Goal of the exercise → Within the records below is a range that opens at the line with "Si 5.922 7.934 9.425" and closes at the line with "Si 9.804 2.964 18.958". Return that range word for word, both ends included, and only that range.

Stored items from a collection
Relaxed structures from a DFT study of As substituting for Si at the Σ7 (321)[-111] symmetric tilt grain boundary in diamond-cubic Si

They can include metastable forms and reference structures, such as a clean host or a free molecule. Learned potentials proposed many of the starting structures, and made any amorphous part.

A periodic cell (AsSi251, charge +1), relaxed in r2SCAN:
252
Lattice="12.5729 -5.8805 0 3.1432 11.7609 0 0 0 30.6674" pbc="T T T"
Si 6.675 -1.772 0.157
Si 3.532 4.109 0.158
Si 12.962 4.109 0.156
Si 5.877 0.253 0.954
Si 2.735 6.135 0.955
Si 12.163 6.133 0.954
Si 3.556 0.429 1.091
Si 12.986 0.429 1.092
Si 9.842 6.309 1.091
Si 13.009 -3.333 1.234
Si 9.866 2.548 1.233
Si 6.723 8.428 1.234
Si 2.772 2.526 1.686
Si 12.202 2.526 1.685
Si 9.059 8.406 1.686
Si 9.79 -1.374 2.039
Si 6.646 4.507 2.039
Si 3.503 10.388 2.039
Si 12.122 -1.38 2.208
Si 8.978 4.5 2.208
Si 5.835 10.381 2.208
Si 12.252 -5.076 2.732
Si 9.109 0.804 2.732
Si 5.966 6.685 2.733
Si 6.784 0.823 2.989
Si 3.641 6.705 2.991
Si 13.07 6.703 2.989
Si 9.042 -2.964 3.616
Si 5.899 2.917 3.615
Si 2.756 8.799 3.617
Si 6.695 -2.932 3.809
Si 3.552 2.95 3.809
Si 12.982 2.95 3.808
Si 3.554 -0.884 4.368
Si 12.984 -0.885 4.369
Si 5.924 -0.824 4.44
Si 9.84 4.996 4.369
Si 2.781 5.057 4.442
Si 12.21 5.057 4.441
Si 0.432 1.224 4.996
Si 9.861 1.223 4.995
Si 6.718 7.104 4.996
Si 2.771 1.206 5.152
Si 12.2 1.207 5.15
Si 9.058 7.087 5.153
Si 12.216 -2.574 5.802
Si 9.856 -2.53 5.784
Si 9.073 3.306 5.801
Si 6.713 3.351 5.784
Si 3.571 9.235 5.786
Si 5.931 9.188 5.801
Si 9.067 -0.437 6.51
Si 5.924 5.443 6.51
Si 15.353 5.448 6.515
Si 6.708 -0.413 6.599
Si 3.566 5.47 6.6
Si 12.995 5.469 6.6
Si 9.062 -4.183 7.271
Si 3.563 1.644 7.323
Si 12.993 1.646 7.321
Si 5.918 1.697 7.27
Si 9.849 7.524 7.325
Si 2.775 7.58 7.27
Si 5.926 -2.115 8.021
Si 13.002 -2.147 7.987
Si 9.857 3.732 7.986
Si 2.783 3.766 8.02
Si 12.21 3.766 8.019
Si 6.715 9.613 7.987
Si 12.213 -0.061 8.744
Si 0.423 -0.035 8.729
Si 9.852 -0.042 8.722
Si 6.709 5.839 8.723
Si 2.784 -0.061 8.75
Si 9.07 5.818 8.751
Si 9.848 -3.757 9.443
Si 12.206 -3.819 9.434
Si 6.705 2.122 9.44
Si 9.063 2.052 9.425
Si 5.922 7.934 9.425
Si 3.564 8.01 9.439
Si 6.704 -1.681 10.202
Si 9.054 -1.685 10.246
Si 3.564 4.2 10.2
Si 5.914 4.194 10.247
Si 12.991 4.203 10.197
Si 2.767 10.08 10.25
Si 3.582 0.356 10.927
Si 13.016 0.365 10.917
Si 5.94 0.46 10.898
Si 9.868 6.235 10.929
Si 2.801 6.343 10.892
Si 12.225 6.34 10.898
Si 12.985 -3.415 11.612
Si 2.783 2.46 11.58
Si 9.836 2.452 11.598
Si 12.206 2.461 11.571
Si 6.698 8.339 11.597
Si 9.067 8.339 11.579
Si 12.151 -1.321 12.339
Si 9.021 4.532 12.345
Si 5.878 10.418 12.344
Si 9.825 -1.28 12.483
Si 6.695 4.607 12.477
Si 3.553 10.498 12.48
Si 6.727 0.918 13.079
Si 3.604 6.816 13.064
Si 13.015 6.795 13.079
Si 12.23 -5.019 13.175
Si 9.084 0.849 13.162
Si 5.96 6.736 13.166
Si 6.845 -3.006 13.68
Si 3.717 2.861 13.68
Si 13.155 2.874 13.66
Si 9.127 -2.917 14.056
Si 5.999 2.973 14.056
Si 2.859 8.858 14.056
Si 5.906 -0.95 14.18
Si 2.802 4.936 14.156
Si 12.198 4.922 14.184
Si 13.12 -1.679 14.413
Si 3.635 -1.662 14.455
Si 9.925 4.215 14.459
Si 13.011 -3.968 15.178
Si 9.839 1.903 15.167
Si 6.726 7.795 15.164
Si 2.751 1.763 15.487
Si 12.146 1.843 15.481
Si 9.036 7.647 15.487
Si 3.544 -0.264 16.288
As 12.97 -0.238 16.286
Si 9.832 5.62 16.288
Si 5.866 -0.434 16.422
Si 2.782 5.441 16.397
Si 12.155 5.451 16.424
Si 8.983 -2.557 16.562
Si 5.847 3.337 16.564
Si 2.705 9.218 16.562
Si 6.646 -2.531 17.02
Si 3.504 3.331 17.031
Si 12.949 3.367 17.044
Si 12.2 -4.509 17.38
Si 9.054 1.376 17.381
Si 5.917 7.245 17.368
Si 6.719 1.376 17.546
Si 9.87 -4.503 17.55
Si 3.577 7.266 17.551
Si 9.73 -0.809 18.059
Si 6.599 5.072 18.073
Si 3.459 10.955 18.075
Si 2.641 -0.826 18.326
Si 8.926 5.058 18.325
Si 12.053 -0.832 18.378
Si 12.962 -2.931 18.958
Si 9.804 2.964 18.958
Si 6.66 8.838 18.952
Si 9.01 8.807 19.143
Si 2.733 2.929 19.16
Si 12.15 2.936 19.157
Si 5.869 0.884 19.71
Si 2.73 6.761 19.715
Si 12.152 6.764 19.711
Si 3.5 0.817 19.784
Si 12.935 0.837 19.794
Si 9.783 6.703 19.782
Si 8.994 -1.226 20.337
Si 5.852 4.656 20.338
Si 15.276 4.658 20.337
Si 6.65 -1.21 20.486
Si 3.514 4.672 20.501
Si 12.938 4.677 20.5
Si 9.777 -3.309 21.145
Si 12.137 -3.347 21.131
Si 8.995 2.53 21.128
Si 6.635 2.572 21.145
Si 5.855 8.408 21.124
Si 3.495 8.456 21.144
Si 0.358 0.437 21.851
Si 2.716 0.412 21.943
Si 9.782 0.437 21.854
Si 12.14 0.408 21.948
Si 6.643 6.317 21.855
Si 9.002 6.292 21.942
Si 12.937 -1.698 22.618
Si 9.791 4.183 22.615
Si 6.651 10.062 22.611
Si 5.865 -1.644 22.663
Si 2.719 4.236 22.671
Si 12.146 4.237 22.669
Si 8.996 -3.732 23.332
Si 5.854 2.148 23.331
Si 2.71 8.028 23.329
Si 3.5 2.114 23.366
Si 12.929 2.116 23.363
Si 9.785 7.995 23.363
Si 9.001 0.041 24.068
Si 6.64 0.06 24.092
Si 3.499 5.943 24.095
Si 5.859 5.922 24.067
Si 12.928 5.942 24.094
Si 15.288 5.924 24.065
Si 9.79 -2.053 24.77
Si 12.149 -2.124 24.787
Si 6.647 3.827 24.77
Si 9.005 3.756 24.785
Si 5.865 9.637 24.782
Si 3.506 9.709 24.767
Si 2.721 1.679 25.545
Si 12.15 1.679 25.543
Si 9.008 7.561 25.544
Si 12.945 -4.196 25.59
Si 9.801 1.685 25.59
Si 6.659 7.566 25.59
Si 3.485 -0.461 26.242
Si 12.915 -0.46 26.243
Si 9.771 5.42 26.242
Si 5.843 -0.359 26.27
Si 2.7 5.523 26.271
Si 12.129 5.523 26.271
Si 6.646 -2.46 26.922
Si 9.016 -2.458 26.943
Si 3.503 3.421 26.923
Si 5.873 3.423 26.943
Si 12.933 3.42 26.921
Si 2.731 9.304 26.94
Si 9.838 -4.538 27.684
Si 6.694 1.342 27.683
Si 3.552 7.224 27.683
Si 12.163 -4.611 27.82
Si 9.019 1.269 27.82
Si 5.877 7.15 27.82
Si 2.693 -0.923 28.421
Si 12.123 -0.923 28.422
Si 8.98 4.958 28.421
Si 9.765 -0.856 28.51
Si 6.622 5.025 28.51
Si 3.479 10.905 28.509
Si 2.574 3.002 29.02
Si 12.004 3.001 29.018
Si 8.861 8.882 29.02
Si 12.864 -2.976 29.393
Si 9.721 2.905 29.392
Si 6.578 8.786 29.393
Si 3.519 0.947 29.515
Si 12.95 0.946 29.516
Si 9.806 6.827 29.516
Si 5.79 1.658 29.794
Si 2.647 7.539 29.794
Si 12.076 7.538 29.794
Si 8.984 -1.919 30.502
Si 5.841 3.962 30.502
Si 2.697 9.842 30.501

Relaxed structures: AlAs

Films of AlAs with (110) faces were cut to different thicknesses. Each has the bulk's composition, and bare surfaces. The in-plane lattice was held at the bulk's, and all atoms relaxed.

Response for this exercise →
Si 5.922 7.934 9.425
Si 3.564 8.01 9.439
Si 6.704 -1.681 10.202
Si 9.054 -1.685 10.246
Si 3.564 4.2 10.2
Si 5.914 4.194 10.247
Si 12.991 4.203 10.197
Si 2.767 10.08 10.25
Si 3.582 0.356 10.927
Si 13.016 0.365 10.917
Si 5.94 0.46 10.898
Si 9.868 6.235 10.929
Si 2.801 6.343 10.892
Si 12.225 6.34 10.898
Si 12.985 -3.415 11.612
Si 2.783 2.46 11.58
Si 9.836 2.452 11.598
Si 12.206 2.461 11.571
Si 6.698 8.339 11.597
Si 9.067 8.339 11.579
Si 12.151 -1.321 12.339
Si 9.021 4.532 12.345
Si 5.878 10.418 12.344
Si 9.825 -1.28 12.483
Si 6.695 4.607 12.477
Si 3.553 10.498 12.48
Si 6.727 0.918 13.079
Si 3.604 6.816 13.064
Si 13.015 6.795 13.079
Si 12.23 -5.019 13.175
Si 9.084 0.849 13.162
Si 5.96 6.736 13.166
Si 6.845 -3.006 13.68
Si 3.717 2.861 13.68
Si 13.155 2.874 13.66
Si 9.127 -2.917 14.056
Si 5.999 2.973 14.056
Si 2.859 8.858 14.056
Si 5.906 -0.95 14.18
Si 2.802 4.936 14.156
Si 12.198 4.922 14.184
Si 13.12 -1.679 14.413
Si 3.635 -1.662 14.455
Si 9.925 4.215 14.459
Si 13.011 -3.968 15.178
Si 9.839 1.903 15.167
Si 6.726 7.795 15.164
Si 2.751 1.763 15.487
Si 12.146 1.843 15.481
Si 9.036 7.647 15.487
Si 3.544 -0.264 16.288
As 12.97 -0.238 16.286
Si 9.832 5.62 16.288
Si 5.866 -0.434 16.422
Si 2.782 5.441 16.397
Si 12.155 5.451 16.424
Si 8.983 -2.557 16.562
Si 5.847 3.337 16.564
Si 2.705 9.218 16.562
Si 6.646 -2.531 17.02
Si 3.504 3.331 17.031
Si 12.949 3.367 17.044
Si 12.2 -4.509 17.38
Si 9.054 1.376 17.381
Si 5.917 7.245 17.368
Si 6.719 1.376 17.546
Si 9.87 -4.503 17.55
Si 3.577 7.266 17.551
Si 9.73 -0.809 18.059
Si 6.599 5.072 18.073
Si 3.459 10.955 18.075
Si 2.641 -0.826 18.326
Si 8.926 5.058 18.325
Si 12.053 -0.832 18.378
Si 12.962 -2.931 18.958
Si 9.804 2.964 18.958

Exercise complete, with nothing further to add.